Once Upon a Time in Hollywood
Once Upon a Time in Hollywood has everything you would expect from a Quentin Tarantino film: fetishistic depictions of violence, snappy (pop-culture laden) dialogue, a touch of sadism and the masterful merging of the high and the low that Tarantino has built his exhilarating, frequently boundary-pushing career around. Throw in his masterful deployment of postmodern pastiche and intelligent use of fading movie stars and you have a film very much in keeping with the carefully constructed Tarantino brand.

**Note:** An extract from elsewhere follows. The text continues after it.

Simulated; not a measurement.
{"formula": "VSi2", "space_group": "P6_422", "property": "relaxed structure and ground state", "method": {"name": "r²SCAN+D3", "program": "dft", "in_general": "The crystal is relaxed with density functional theory in a plane-wave PAW code, using r²SCAN+D3, with spin. That is r²SCAN, a meta-GGA functional, with the D3(BJ) correction for dispersion forces. DFT starts from a learned potential's guess (PET-MAD or PET-OMat) where that lies near the starting structure, and from the starting structure too where the guess goes far. A few collinear magnetic orders are tried wherever a moment survives, and the relaxation keeps the starting symmetry unless such an order lowers it. All this is at 0 K, for perfectly ordered crystals, without zero-point energy, spin–orbit coupling or a Hubbard U. D3 adds an attraction between pairs of atoms, whose strength goes by their elements and their numbers of neighbours. It is used with Becke–Johnson damping and without its three-body term. D4 has one, but its pair terms differ too, since they depend on charges and have other fitted numbers. In the binding between layers, chains or molecules, that difference outweighed the triples in about half of 38 crystals that we compared. For some elements the pairs' strength can change abruptly with the number of neighbours, which put steps of up to 75 meV per atom in the energies of their measured crystals as we scaled the cells. Such steps turned up with Cr, Mn, Fe, Co, Ni, Ge, Mo, Tc, Ru, Pd, In, Sn, W, Re, Tl and Pb, though seldom with some of them.", "caveats": ["In our tests, without D3, r²SCAN made most magnetic metals' net moments too large, a few by over half. A weak moment can be several times too large, and even a large one may not be real."]}, "notes": ["In our tests, without D3, r²SCAN made most magnetic metals' net moments too large, a few by over half. A weak moment can be several times too large, and even a large one may not be real."], "caution": "Some of these results are doubtful; see the notes after them.", "structure": {"cell": {"a": 4.5, "c": 6.293}, "sites": [["V", "3c", 0.5, 0, 0], ["Si", "6i", 0.1628, 0.3256, 0]], "relaxed_in": "r²SCAN+D3", "starting_structure": "a measured one from the Crystallography Open Database", "before_relaxation": {"space_group": "P6_422", "cell": {"a": 4.573, "c": 6.374}, "sites": [["V", "3c", 0.5, 0, 0], ["Si", "6i", 0.1626, 0.3252, 0]]}}, "values": {"volume_Å3_per_atom": 12.26, "density_g_per_cm3": 4.84, "formation_energy_eV_per_atom": -0.529, "band_gap_eV": 0.0, "magnetic_order": "ferromagnetic", "net_spin_moment_μB_per_formula_unit": 0.18, "largest_atomic_spin_moment_μB": 0.16}, "measured": ["Measured at an unlisted temperature: a = 4.573 Å and c = 6.374 Å (Materials Research Society Symposia Proceedings 646 N4.3.1, 2001; COD 1532198). The relaxed volume is 4.4% smaller. In the measured cell, the relaxed fractional coordinates put every atom within 0.01 Å of its measured place."], "notes_on_the_results": {"notes": ["Relaxed VSi₂: space group P6_422, 9 atoms in the primitive cell, 12.26 Å³ per atom, 4.84 g/cm³", "Neighbours: V has 10 Si (4 at 2.48, 4 at 2.58 and 2 at 2.63 Å) and 4 V at 3.08 Å. Si has 5 Si (2 at 2.45, 1 at 2.54 and 2 at 2.63 Å) and 5 V (2 at 2.48, 2 at 2.58 and 1 at 2.63 Å).", "Formation energy: −0.529 eV per atom, from bcc V (space group Im-3m) and Si (space group Fd-3m).", "Magnetism: undecided, since the lowest states are too close to rank with confidence. The results here are for one of them, which is ferromagnetic, with a net moment of 0.18 μB per formula unit (μ₀M = 0.056 T). The moments within atomic spheres, whose radii are about 0.4 of each atom's shortest bond and so grow with it, are V 0.16 μB. DFT often gives a metal weak moments that the real one lacks, so these may not be real.", "This is the lowest state found from seven collinear starts. On the structure relaxed from parallel spins, rougher runs with fewer k-points give the states these energies in meV per V: parallel, 0; no moments, +0.6. With each relaxed and with the full k-points, the best other state lies 0.9 meV per V higher.", "Band gap (r²SCAN+D3): none, so it is a metal. The density of states at the Fermi level, averaged over about 0.1 eV, is 0.53 per eV per atom. Its spin polarisation is 15%, in favour of the majority spin."]}, "run_times": {"this_calculation": ["r²SCAN+D3 single point, 9 runs: from 4 s (9 atoms, 384 k-points, light settings) to 61 s (9 atoms, 384 k-points, spin-polarised, light settings) on 4 vCPUs (AMD EPYC), summing to 5.1 min.", "r²SCAN+D3 single point, 3 runs (18 atoms, 192 k-points, spin-polarised, light settings): 35 to 50 s each on 16 vCPUs (Intel Xeon), summing to 2.2 min.", "r²SCAN+D3 relaxation (9 atoms, 384 k-points, 5 steps): 23 s on 4 vCPUs (AMD EPYC).", "r²SCAN+D3 relaxation (9 atoms, 968 k-points, 4 steps): 26 s on 16 vCPUs (Intel Xeon).", "r²SCAN+D3 single point with band energies (9 atoms, 968 k-points, bands at 182 k-points, spin-polarised): 34 s on 16 vCPUs (Intel Xeon).", "s-dftd3, D3 dispersion energies at several volumes (9 atoms): 1 s on 4 vCPUs (AMD EPYC).", "Together these used 73 vCPU-minutes."]}}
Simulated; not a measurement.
{"formula": "KBS2", "space_group": "R-3c", "property": "lattice thermal conductivity", "of": {"temperature_K": 600}, "method": {"name": "the phonons' Boltzmann equation with three-phonon, four-phonon and isotope scattering, and wave-like tunnelling between branches, on forces from r²SCAN", "program": "The DFT code, phono3py 4.13 and FourPhonon 1.3, with our own scripts for the force constants", "known_error": "In our tests near 300 K, some in PBEsol, crystals that were too anharmonic for this method or had imaginary modes came out at 0.3 to 4 times the measured value."}, "notes": ["An element's sites are numbered in the order in which the structure lists them.", "Wavevectors q are in the reciprocal axes of the conventional cell. After ≡ comes the shortest equivalent one.", "The remaining notes are on the crystal's structure and ground state.", "The gap in r²SCAN is typically 20 to 30% too narrow, by our tests."], "caution": "Some of these results are doubtful; see the notes after them.", "structure": {"cell": {"a": 15.622, "c": 8.484}, "sites": [["K", "18e", 0.4509, 0, 0.25], ["B", "18e", 0.1152, 0, 0.25], ["S", "18e", 0.2285, 0, 0.25], ["S", "18e", 0.8806, 0, 0.25]], "relaxed_in": "r²SCAN", "starting_structure": "a measured one from the Crystallography Open Database"}, "values": {"conductivity_W_per_m_K": null}, "ground_state": {"method": "r²SCAN", "program": "dft", "energy_above_hull_meV_per_atom": 0, "magnetic_order": "none"}, "notes_on_the_results": {"notes": ["The conductivity isn't settled, since the calculation gives its phonons a mean width of 27.7% of their frequencies, counting none as over 100%, which is too wide for the method, whose limit is 8%. That width may be the method's error, since the crystal has stiff bonds, with phonons up to 950 cm⁻¹, and where such bonds swing, as in a molecular ion, this method can overstate four-phonon scattering. Without four-phonon scattering, whose calculated rates are unsure once they are so high, the mean width would be 6.8%. The fitted force constants give no imaginary phonon.", "The solution itself came to 0.38 W/(m K), as a mean over directions. That and the figures below may be far off, and count as no values. In our tests, crystals that were too anharmonic mostly came out at 0.4 to 0.9 times their measured conductivities, but CuI at 4 times. The force constants were fitted to the forces in 58 randomly displaced supercells, with Born charges found by perturbation theory with r²SCAN.", "By direction, the solution came to 0.49 W/(m K) in the plane of a and b, and 0.17 along c.", "The heat capacity is 1.54 MJ/(m³ K). In displacements as large as classical thermal motion's, the cubic forces are 25% of the harmonic ones. The strongest bonds set that figure, which says little of a loosely held atom. Over all the modes, most of which carry little heat, the phonons' widths are on average 27.7% of their frequencies, and would be 6.8% without four-phonon scattering. Four-phonon collisions make 58% of the scattering of those that carry the heat.", "Half of the heat is carried by phonons below 32 cm⁻¹, and nine tenths below 122, in a spectrum that reaches 950 and whose widest gap runs from 479 to 783. Half is carried by free paths of over 0.79 nm, in modes that hold 0.95% of the heat capacity. Half is carried by phonons that are faster than 1.6 km/s, and half by those that live longer than 0.55 ps. These medians follow whichever modes still carry the heat, so more scattering can raise them. Those figures are of the mean over directions. In the worst one, half of the heat is carried by modes that hold 1.2% of the heat capacity, and the carriers' velocities have a median component that way of 1.1 km/s, and their lifetimes a median of 0.44 ps. In the best, those are 0.40%, 1.2 km/s and 0.55 ps.", "By frequency, in steps of 20 cm⁻¹ from zero, the shares of the heat are 29, 29, 5, 12, 10, 6, 3 and 4%, with 3% above 160. By branch, counted from the lowest at each wavevector, the first 6 carry 17, 27, 15, 1, 1 and 0%, and the other 66 together 40%.", "These are the 8 modes with the largest shares of the heat on this mesh of 189 wavevectors, each with its number of equivalent wavevectors, its frequency, speed and lifetime, and their joint share: branch 2 at q = (1/3, 0, 0), ×6, 17 cm⁻¹, 2.1 km/s, 1.8 ps, 6.4%; branch 3 at q = (0, 0, 1/7), ×2, 17 cm⁻¹, 3.0 km/s, 3.5 ps, 5.5%; branch 3 at q = (1/3, 0, 0), ×6, 32 cm⁻¹, 3.3 km/s, 0.55 ps, 4.9%; branch 1 at q = (1/3, 0, 0), ×6, 15 cm⁻¹, 1.7 km/s, 1.4 ps, 3.4%; branch 2 at q = (1/3, 0, 1/7), ×6, 21 cm⁻¹, 2.1 km/s, 1.1 ps, 3.3%; branch 2 at q = (0, 0, 1/7), ×2, 10 cm⁻¹, 1.7 km/s, 5.4 ps, 2.9%; branch 1 at q = (0, 0, 1/7), ×2, 10 cm⁻¹, 1.7 km/s, 5.4 ps, 2.9%; branch 2 at q = (0, 1/3, 1/7), ×6, 18 cm⁻¹, 1.7 km/s, 1.3 ps, 2.4%. The modes nearest Γ also stand for the longer waves that the mesh misses, so their shares, and those of the lowest frequencies, depend on the mesh. The four-phonon rates are sampled at random, so the lifetime and share of a mode that is scattered mostly that way can be far off.", "It would be 35% higher without four-phonon scattering, the same with one isotope of each element, and the same by relaxation times. Tunnelling between modes gives 86% of it, or 0.33 W/(m K), which is left out of the shares of the heat above. Our own correction for the longest sound waves, which phono3py's mesh samples poorly, gives 2% of the conductivity. In grains of 100 nm, whose walls scatter every phonon, it is 0.38 W/(m K), or 100% as much. That includes 0.33 W/(m K) of tunnelling, which was calculated again with the walls' scattering added to the modes' widths. Of the heat in those grains, tunnelling aside, half is carried below 33 cm⁻¹ and nine tenths below 124, and the lowest three branches carry 57%. With tunnelling, the conductivity within such a grain is 0.49 W/(m K) along a, 0.49 along b and 0.16 along c. Tunnelling isn't calculated again for the mean values without four-phonon scattering and with one isotope of each element, but is held at 0.33 W/(m K).", "By the fitted force constants, the lowest optical mode at Γ is 39 cm⁻¹, with 67% of its kinetic energy on S (60% on S2), 20% on K and 13% on B; and the lowest mode of the waves that double the cell, at q = (0, 1/2, 1) ≡ (1/2, 1/2, 0), is 27 cm⁻¹, moving the atoms mostly along c, with 65% of its kinetic energy on S (41% on S2 and 25% on S1) and 30% on K. Under 40 cm⁻¹ the fit can be off by tens of cm⁻¹, and can hide a weak instability. A mode can be low because its atoms are heavy, so these shares needn't show which atom is held most loosely.", "At 600 K its phonons are strongly damped. Heat then also shifts their frequencies, which is left out, and can change the value by a third or more. The widths and the four-phonon share may be too high, and the conductivity too low, since the crystal has stiff bonds, with phonons up to 950 cm⁻¹, and where such bonds swing, as in a molecular ion, this method can overstate four-phonon scattering.", "A separate calculation of its harmonic spectrum, by frozen waves, found no imaginary mode at its own wavevectors."]}, "run_times": {"this_property": ["Drawing of randomly displaced supercells: 2 s on 4 vCPUs (AMD EPYC).", "r²SCAN single point, 62 runs: from 9 s (120 atoms, 1 k-point) to 54 s (120 atoms, 12 k-points) on 16 vCPUs, summing to 18 min.", "r²SCAN DFPT permittivity and Born charges with their ground state (24 atoms, 3×3×3 k-mesh, further k-points of its own for the field's response): 23 s on 16 vCPUs (AMD EPYC).", "phono3py and FourPhonon, phonon Boltzmann transport with three-phonon scattering and randomly sampled four-phonon processes, after a fit of force constants to given forces (24 atoms, 189 three-phonon q-points): 2.7 min on 16 vCPUs (Intel Xeon).", "Together these used 5.7 vCPU-hours."]}}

However, Once Upon a Time in Hollywood also has many things you wouldn’t expect from a Quentin Tarantino film, in particular, a certain warmth and sentimentality that you would be hard-pressed to find anywhere else in his now vast and varied oeuvre. Once Upon a Time in Hollywood is at its heart a love letter to Golden Age Hollywood, Tarantino’s ode to an era that he is clearly fascinated by. The alternative history the end of the film creates betrays a kind of wistfulness and nostalgia that doesn’t appear in the likes of Hateful Eight and Django Unchained; it’s this very hopefulness which makes OUATIH such joyous, rewarding viewing. Pair this with a committed, vulnerable performance from Leonardo DiCaprio and an all-time movie star turn from Brad Pitt and you have one of this decade’s masterpieces. Let’s hope Tarantino never stops making movies.